**EXERCISE GOAL:** Take the material below and restate it word for word, stopping after the line in which "W_Ga with an" occurs.

--- START ---

InAl3PAs3 (P3m1), sulfur incorporated on the phosphorus sublattice (next to 3 Al and 1 In), sublattice concentration 1/6 | PBEsol | substitution energy E_sub 0.34 eV
SrCa2Ga2 (P4/mbm), (100) face, t_film = 12.3 Å | r2SCAN (remark: doubtful: it includes the strain energy of another functional's geometry) | γ_surf 0.69 J/m^2
SrRuSi2, (010)-cut slab, thickness ≈ 8 Å, indices referred to the ordered cell, Co substituted for the outermost Ru | r2SCAN | vacuum work function 3.28 eV
PVS4 (P-1) | N12 | electronic density of states near the Fermi level (within about 0.4 eV) 0.395 states/eV per atom | highest spin magnetic moment among all atomic sites 1.068 Bohr magnetons
AgNCO (P21/m), sheet, 3 layers | HISS | ionization potential 8.71 eV
Mo3Ag (Cmmm), (010) face, t_film = 4.3 Å | r2SCAN | electronic density of states near the Fermi level (within about 0.2 eV) 0.787 states/eV per atom
La2WO6 (Pmn21), (010) face, t_film = 8.8 Å | PBEsol | γ_surf 0.61 J/m^2
Co5Pt7 (Cm), neutral antisite platinum on the cobalt sublattice (site 3 of 5), supercell size: 36 atoms | EV93 | electronic density of states near the Fermi level (within about 0.4 eV) 1.008 states/eV per atom | spin polarization near EF -45.22 % | cell spin magnetic moment 33.12 Bohr magnetons | highest spin magnetic moment among all atomic sites 1.952 Bohr magnetons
W_Ga with an additional H near the a-SiO2/a-InGaZnO4 interface, model 2, 2.5 Å into the amorphous InGaZnO4 from interface 1 / DFT-HSE06 (remark: one site in one model; the passivant doesn't stay bonded at the defect; its depth differs with its charge) / total spin moment in charge state +2 0.00 Bohr magnetons
amorphous In-Ga-Zn oxide (In:Ga:Zn = 3:1:2), O atom (of a hydroxyl; neighbours In at 2.17 Å (which has 5 O), In at 2.29 Å (5 O), In at 2.38 Å (5 O); H at 0.972 Å; 0.97 Å from the defect) at an O vacancy holding two H (charge +2; as one H on metal and a hydroxyl; the missing O was bonded to 4 In; nearest metals In at 2.0 Å, In at 2.2 Å, In at 2.3 Å, In at 2.5 Å and Ga at 3.5 Å) / DFT-r2SCAN (remark: not checked against measurements; a learned potential made the glass; includes a lasting rearrangement of the glass; without the cell's charged background, about 0.2 eV higher per unit of positive charge; with the core hole its sign may differ) / O 1s XPS binding energy shift (initial-state approximation) referenced to the mean of all O sites in the defect-free film 1.55 eV / initial-state O 1s core-level binding energy shift relative to the same atom in the defect-free structure 0.94 eV
gas-phase dissociative ionization e⁻ + AlMe3(CO) → AlMe3⁺ + CO + 2 e⁻ / PBE0-D3(BJ)//ωB97X-D3(BJ) (remark: not checked against measurements) / thermodynamic threshold energy at 0 K 9.09 eV
alpha-quartz GeO2, Hf incorporated on the Ge sublattice, with the pure elements as reservoirs / DFT-HSE06 (remark: a hybrid suits this metal reservoir poorly; not checked against measurements) / midgap formation energy -4.56 eV / thermodynamically stable charge state at E_F = E_VBM + E_g/2 0.00 e / E_f(q = 0, E_F = E_VBM) -4.56 eV
β-Si3N4, Se incorporated on the N sublattice, in its lowest form at each charge / DFT-HSE06 (remark: a doubtful state; its two charges lie on unlike sites or axes; not checked against measurements) / (−1/−3) thermodynamic transition level above the valence band edge 4.54 eV / pressure coefficient of the energy separation from the VBM up to the (-1/-3) level -28 meV/GPa / pressure derivative of the (-1/-3) level depth below the conduction-band minimum 42 meV/GPa
bare Cu(111), reaction Hf(NEtMe)4 → Hf(NEtMe)3* + NEtMe* (Hf(NEtMe)4 = tetrakis(ethylmethylamido)hafnium) at a full inhibitor layer of pyridine (bound by pyridine → C5H4N* + ½ H2; 4.7 per nm²), less one molecule per cell,, 1.48 nm² cell, gas at 10 Pa / transition-state theory on rev-vdW-DF2//r2SCAN+rVV10 (remark: not checked against measurements; from a constrained structure, not a true saddle; with estimated vibrations) / decadic logarithm of the rate coefficient in s⁻¹ for reaction out of the adsorbed state at 250 °C -19.5
bixbyite In2O3, N incorporated on the O sublattice / DFT-r2SCAN (remark: the spin is unsure; this charge state isn't settled) / N local moment for q = +3 (PAW sphere) 0.85 Bohr magnetons / N local moment for q = +2 (PAW sphere) 0.44 Bohr magnetons / N local moment for q = 0 (PAW sphere) 0.52 Bohr magnetons
w-InN, F incorporated on the N sublattice, charge +2, no free-carrier scattering, 1e20 defects/cm³, 300 K, relaxation-time approximation / PBEsol (partly with r2SCAN force constants) + T-matrix and Boltzmann transport (remark: the same calculation in r2SCAN missed its lab check on dopants that give free carriers; the defect's scattering is probably a little low; the host's gap nearly or wholly closes in this functional) / phonon frequency at 50% thermal conductivity accumulation 1.5 THz / MFP below which phonons contribute 50% of the lattice thermal conductivity 470 nm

Computed values

ordered Hf$_{0.5}$Ti$_{0.5}$Si$_{0.5}$Ge$_{0.5}$ [P1, triclinic], neutral hafnium monovacancy (next to 3 Ge and 4 Si), supercell size: 32 atoms, reference: pure elements / SevenNet-l3i5 (machine-learned potential) / ΔE$_{f}$ 2.81 eV
ordered PdTeSe$_{0.5}$S$_{0.5}$ [P3m1, trigonal], iodine-on-selenium substitution (site 2 of 2), site fraction 1/6 / optB88-vdW / density of states N(E) averaged over approximately E$_{F}$ ± 0.4 eV 0.486 states/eV per atom
Ti$_{2}$HfC$_{3}$ [P-3m1, trigonal], (10-10) facet, 10.9 Å thick layer / PBE / surface energy γ 3.96 J/m2
tantalum disilicide [I4/mmm, tetragonal], (001) facet, 8.2 Å thick layer / RPBE / work function φ 4.08 eV; vs measured: TaSi2 (P6222): work function 4.71 eV (298 K)
Al$_{3}$Pt$_{2}$ [P-3m1, trigonal], (0001) facet, 10.5 Å thick layer / PBEsol / density of states N(E) averaged over approximately E$_{F}$ ± 0.2 eV 0.187 states/eV per atom
Hf$_{2}$CN [P4/mmm, tetragonal], boron-on-carbon substitution, doped with 25% boron / PBEsol / density of states N(E) averaged over approximately E$_{F}$ ± 0.4 eV 0.227 states/eV per atom
zinc telluride [F-43m, cubic], (110) facet, 10.9 Å thick layer / PBE / E$_{vac}$ − E$_{VBM}$ 5.19 eV; vs measured: ionisation energy 5.76 eV ((110) face)
FeNiAl2 [Fm-3m] / EAM (force field) / cell volume per atom 13.3 Å3/atom
Al$_{6}$TiTa [P-6m2, hexagonal], neutral tantalum antisite on the aluminum site (site 1 of 2), supercell size: 24 atoms, reference: pure elements / PBEsol / ΔE$_{f}$ 0.12 eV
wolframite-type MgWO4 [P2/c], (001) surface, 9.9 Å film / PET-MAD-S 1.6 (machine-learned potential) / surface energy γ 1.16 J/m2
wurtzite cadmium(II) selenide / r2SCAN / cell volume per atom 28.9 Å3/atom; vs measured: volume 28.05 Å³/atom (diffraction)
ZrLi$_{2}$SiO$_{5}$ [P4/nmm, tetragonal] / MACE-MPA-0 (machine-learned potential) / formation energy from the elements -2.90 eV per atom
boron thiophosphate [I-4, tetragonal], (100) facet, 13.2 Å thick layer / revTPSS / CBM depth below vacuum 3.32 eV
copper zinc tin selenide [I-42m, tetragonal], iodine-on-selenium substitution, site fraction 1/20 / PBEsol (remark: doubtful: it includes the strain energy of another functional's geometry) / substitution energy E$_{sub}$ 0.12 eV
WZrN$_{2}$ [P-6, hexagonal], bismuth-on-zirconium substitution (3-fold site), doped with 16.7% bismuth / r2SCAN+rVV10 / density of states N(E) averaged over approximately E$_{F}$ ± 0.4 eV 0.192 states/eV per atom
SnPtS [P2$_{1}$3, cubic] / PBE (remark: doubtful: it includes the strain energy of another functional's geometry) / formation energy from the elements -0.55 eV per atom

DFT results

formula & symmetry & case & theory & calculated E_gap [eV] & expt. \\
\hline
wolframite-type magnesium wolframate & - & - & r²SCANh & 4.70 & band gap 4.06 eV (wolframite, direct, optical absorption) \\
ordered Mg0.5Cd0.5S & R-3m & - & GW (G₀W₀@r²SCAN) & 2.84 & - \\
L12 FePd3 & - & - & HSEsol & 0.00 & band gap 0 eV (a metal, no gap) \\
Ir2Mg4Sc3Y & Amm2 & - & HSE06 & 0.00 & - \\
ordered PtI0.5Br1.5 & P1 & - & HSE06 & 2.34 & - \\
CuV2Te4 & C2/m & - & HSE12 & 0.00 & - \\
ordered WSi0.5Ge1.5 & C2 & - & HSE06 & 0.00 & - \\
Ca4GeSe5 & I4 & - & HSE06 & 2.84 & - \\
nickel monosilicide (NiSi) & Pmmn & [010], [100] shear strain component = +4.5% & HSE06 & 0.00 & unstrained NiSi (Pnma): band gap 0 eV (metallic, no gap) \\
MgZn5Te6 & P3m1 & - & WC & 1.13 & - \\
LaCaSi4 & P-3m1 & on the lattice of SrCaSi4 & LDA & 0.00 & - \\
Al4Nb2Sc & I4/mmm & - & HSE06 & 0.00 & - \\
GaNbO6Sr2 & I4/m & - & DD-RSH-CAM & 6.14 & band gap 3.8 eV (powder, diffuse reflectance) \\
cadmium silicon diphosphide chalcopyrite & - & P = 2 GPa & GW (G₀W₀@HSE06) & 2.00 & CdSiP2 (I-42d) at ambient pressure: band gap 2.2 eV \\
distrontium stannate (Sr2SnO4) & Cmce & P = 10 GPa & r2SCAN & 4.33 & Sr2SnO4 (Cmce) at ambient pressure: optical gap 4.6 eV (roughly, at an unstated temperature, by optical absorption) \\
CsNaS & P-6m2 & - & DD-PBE0 & 3.59 & - \\
Al2H5F & C2 & - & DD-PBE0 & 4.95 & - \\
hexagonal tungsten silicide & - & ε_[11-20] = +0.8%, uniaxial & SCAN & 0.22 & WSi2 (hexagonal, P6222): band gap 0.4 eV (film, from temperature dependence of resistivity, resistivity versus temperature) \\
NbO4W & Pm & - & LDA & 0.00 & - \\
zircon-type hafnium(IV) silicate & - & - & HSE06 & 7.23 & HfSiO4 (amorphous): band gap 6.0 eV \\
AsCsZn & P63/mmc & - & r²SCANh & 1.24 & - \\
antimony selenide bromide (SbSeBr) & R3m & - & rev-vdW-DF2 & 0.83 & SbSeBr (Pnma): band gap 1.92 eV (single crystal, photoconductivity spectrum) \\
O7Si2SrZr & C2 & under biaxial strain of -1% in the (001) plane & HSE06 & 6.55 & - \\
NiGaP & F-43m & - & r2SCAN & 0.00 & - \\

At the rev-vdW-DF2 level, the band of the torsion of CH3 bonded to N (mixed with the torsion of CH3 bonded to C; Hf-N stretch of N bonded to two C and Hf; one mode per cell) at the reacting site after the step Si-H* + Hf(NEtMe)4 → Si-Hf(NEtMe)3* + HNEtMe on H–Si(111) (one Si–H bond per surface Si) (1.2 nm² per periodic cell) (remark: the product may have lower forms) shows a harmonic frequency of 293 cm^-1.
At the GGA-PBEsol level, the band of the bend of GeH bonded to Ge and two Si (2 modes per cell) at the reacting site after the step Si-H* + HfCl4 → Si-HfCl3* + HCl on Si0.5Ge0.5(100)-(2×1), with one H on each dimer atom (1.2 nm² cell) (remark: one random arrangement of the alloy; the product may have lower forms) shows a harmonic vibrational frequency (intensity-weighted average) of 536 cm^-1.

GGA-PBEsol gives Sc$_2$TaTi$_3$Fe$_6$ [No. 107] a density of states within about 0.4 eV of the Fermi level of 0.509 states/eV per atom, a shear modulus (Hill average) of 91.60 GPa, a Young's modulus (Hill average) of 236.1 GPa, a highest zone-centre vibration of the computed cell of 360.5 cm⁻¹, an energy of mixing from ScTi2Fe3 and ScTa2Fe3 in the P4/mmm structure of -27.20 meV/atom and a Poisson's ratio (Hill average) of 0.289.
rVV10 gives V$_3$ZrS$_5$Te$_3$ [No. 156] a density of states within about 0.4 eV of the Fermi level of 0.742 states/eV per atom, a spin polarisation near the Fermi level of 62.38 % and a largest spin moment on one atom of 1.239 μB.
GGA-PBEsol gives Ta$_2$Pd$_5$RuSi$_4$ [No. 139] a density of states within about 0.4 eV of the Fermi level of 0.659 states/eV per atom, a shear modulus (Hill average) of 48.17 GPa, a Young's modulus (Hill average) of 134.4 GPa, a highest zone-centre vibration of the computed cell of 320.5 cm⁻¹, a Poisson's ratio (Hill average) of 0.395 and a longitudinal speed of sound in a polycrystal of 5.058 km/s.
SCAN+rVV10 predicts that PrCoCuB$_2$ [No. 22] has a density of states within about 0.4 eV of the Fermi level of 0.729 states/eV per atom, a spin polarisation near the Fermi level of 47.53 % and a largest spin moment on one atom of 2.001 μB.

Q: What does r²SCAN give for the (10-11) BaCaBiBr surface in R-3m (13.5 Å film)?
A: The surface energy is 0.47 J/m2.

Q: What does r²SCAN give for the (100) RhAg2F8 surface in C2/m (14.5 Å film) (remark: doubtful: the cells may be in different spin or electronic states, so their differences needn't come from the stated change)?
A: The surface energy is 0.35 J/m2.

Task: estimate the vdW-DF3-opt1 result for the (11-20) surface of NiAgCu2Al6 in P3m1 (8.3 Å film) (remark: doubtful: it includes the strain energy of another functional's geometry).
Answer: surface energy 1.21 J/m2

Q: What does GGA-PBEsol give for the (10-10) surface of Zr2MoB6 in P6/mmm (13.9 Å film)?
A: The surface energy is 2.85 J/m2.

Task: estimate the GGA-PBEsol result for the (0001) Hf2CuZn6 surface in P-3m1 (11.1 Å film).
Answer: surface energy 1.35 J/m2

Q: What does HSE give for the (001) MgCo4Ge6 surface in I-42m (12.9 Å film) (remark: doubtful: it includes the strain energy of another functional's geometry)?
A: The surface energy is 1.61 J/m2.

Task: estimate the SOGGA result for the (110) Y4RuNi3 surface in P4/mmm (7.1 Å film) (remark: doubtful: it includes the strain energy of another functional's geometry).
Answer: surface energy 1.52 J/m2

Q: What does MACE-MPA-0 (machine-learned potential) give for the (100) NiCu surface in Pnma (7.0 Å film)?
A: The surface energy is 1.92 J/m2.

Task: estimate the MS-B86bl result for the (11-20) SrBeAsH surface in P3m1 (5.9 Å film) (remark: doubtful: it includes the strain energy of another functional's geometry).
Answer: surface energy 0.68 J/m2

Task: estimate the WC result for the (11-20) ordered Ge0.5Si2.5C surface in P3m1 (5.0 Å film) (remark: doubtful: it includes the strain energy of another functional's geometry).
Answer: surface energy 1.01 J/m2

Task: estimate the HSE result for the (100) Mg4LaIr2 surface in P42/mnm (4.2 Å film) (remark: doubtful: it includes the strain energy of another functional's geometry).
Answer: surface energy 1.18 J/m2

Task: estimate the MACE-MPA-0 (machine-learned potential) result for the (001) V2Ru surface in Cmcm (6.3 Å film).
Answer: surface energy 2.46 J/m2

--- END ---

**TASK ANSWER:**
InAl3PAs3 (P3m1), sulfur incorporated on the phosphorus sublattice (next to 3 Al and 1 In), sublattice concentration 1/6 | PBEsol | substitution energy E_sub 0.34 eV
SrCa2Ga2 (P4/mbm), (100) face, t_film = 12.3 Å | r2SCAN (remark: doubtful: it includes the strain energy of another functional's geometry) | γ_surf 0.69 J/m^2
SrRuSi2, (010)-cut slab, thickness ≈ 8 Å, indices referred to the ordered cell, Co substituted for the outermost Ru | r2SCAN | vacuum work function 3.28 eV
PVS4 (P-1) | N12 | electronic density of states near the Fermi level (within about 0.4 eV) 0.395 states/eV per atom | highest spin magnetic moment among all atomic sites 1.068 Bohr magnetons
AgNCO (P21/m), sheet, 3 layers | HISS | ionization potential 8.71 eV
Mo3Ag (Cmmm), (010) face, t_film = 4.3 Å | r2SCAN | electronic density of states near the Fermi level (within about 0.2 eV) 0.787 states/eV per atom
La2WO6 (Pmn21), (010) face, t_film = 8.8 Å | PBEsol | γ_surf 0.61 J/m^2
Co5Pt7 (Cm), neutral antisite platinum on the cobalt sublattice (site 3 of 5), supercell size: 36 atoms | EV93 | electronic density of states near the Fermi level (within about 0.4 eV) 1.008 states/eV per atom | spin polarization near EF -45.22 % | cell spin magnetic moment 33.12 Bohr magnetons | highest spin magnetic moment among all atomic sites 1.952 Bohr magnetons
W_Ga with an additional H near the a-SiO2/a-InGaZnO4 interface, model 2, 2.5 Å into the amorphous InGaZnO4 from interface 1 / DFT-HSE06 (remark: one site in one model; the passivant doesn't stay bonded at the defect; its depth differs with its charge) / total spin moment in charge state +2 0.00 Bohr magnetons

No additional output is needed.